#### DOCUMENT PASSAGE

I’ve spent the last several days preparing a Powerpoint with extensive video and image illustrations for high school students. The hope is to get them to install an internal media filter that will stay in place whether they are watching TV or YouTube, Twittering or uploading photos to their Facebooks, playing video games, or texting on their phones. We are called to glorify God in everything we do (1 Cor. 10:31), and that certainly extends to processing media messages.
It was most enlightening me for to find illustrations for this presentation. The naturalistic worldview that characterizes our society runs from the merely godless (most of the Harry Potter books, up to the shock of the Christian elements at the end of the last book) to the openly hostile (House, M.D.’s contempt for all things and people of faith). When I read the lyrics of the top iTunes songs, I couldn’t help but wince at the potty-mouth sexism of “Boom Boom Pow,” the glorification of “Waking Up in Vegas” (hungover and married???), and the total insipidity of the “No Boundaries” song our brother Kris Allen was forced to sing on American Idol.

########

(TASK PROMPT):
Using the passage on media messages and high school students, answer these briefly.
1. For what audience was the Powerpoint prepared?
2. Which Bible verse is cited for the call to glorify God in everything?
3. On which show was Kris Allen forced to sing "No Boundaries"?

#### SOURCE DATA

Simulation summary

Q: What does MACE-MPA-0 (machine-learned potential) give for ZrCoGe (P4/nmm)?
A: The shear modulus (Hill average) is 75.71 GPa, the Young's modulus (Hill average) is 194.7 GPa, the elastic constant C11 is 237.9 GPa, the elastic constant C12 is 108.2 GPa, the elastic constant C13 is 117.8 GPa and the elastic constant C33 is 204.0 GPa.

Task: estimate the HISS result for HfTi2N2 (Immm) (at 2.5 GPa).
Answer: volume 12 Å³ per atom

Task: estimate the LDA result for ScCuSi (P63/mmc) (+1.6% biaxial strain in the (0001) plane).
Answer: volume 15 Å³ per atom

Q: What does r2SCAN give for V4CrFe (P4/mmm) (ε_biax = +2% in the (001) plane, all other strains zero)?
A: The mean distance to the nearest neighbour is 2.525 Å, the shortest distance from Fe to its first shell of neighbours is 2.523 Å and the longest distance from Fe to its first shell of neighbours is 2.523 Å.

Task: estimate the rSCAN result for YRhPO (P4/nmm).
Answer: density of states within about 0.2 eV of the Fermi level 0.488 states/eV per atom

Task: estimate the LDA result for ordered Cd0.4Zn0.6Se (I-4m2).
Answer: volume 24 Å³ per atom

Task: estimate the BLYP result for BaAgGa3 (I4mm) (+2.4% (001) biaxial strain).
Answer: mean in-plane stress, positive in tension 1.116 GPa

Q: What does PET-OMat-S (machine-learned potential) give for Na2BaS2 (I4/mmm)?
A: The bulk modulus is 35 GPa.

########

(SOLUTION TO THE PROBLEM):
1. High school students
2. 1 Cor. 10:31
3. American Idol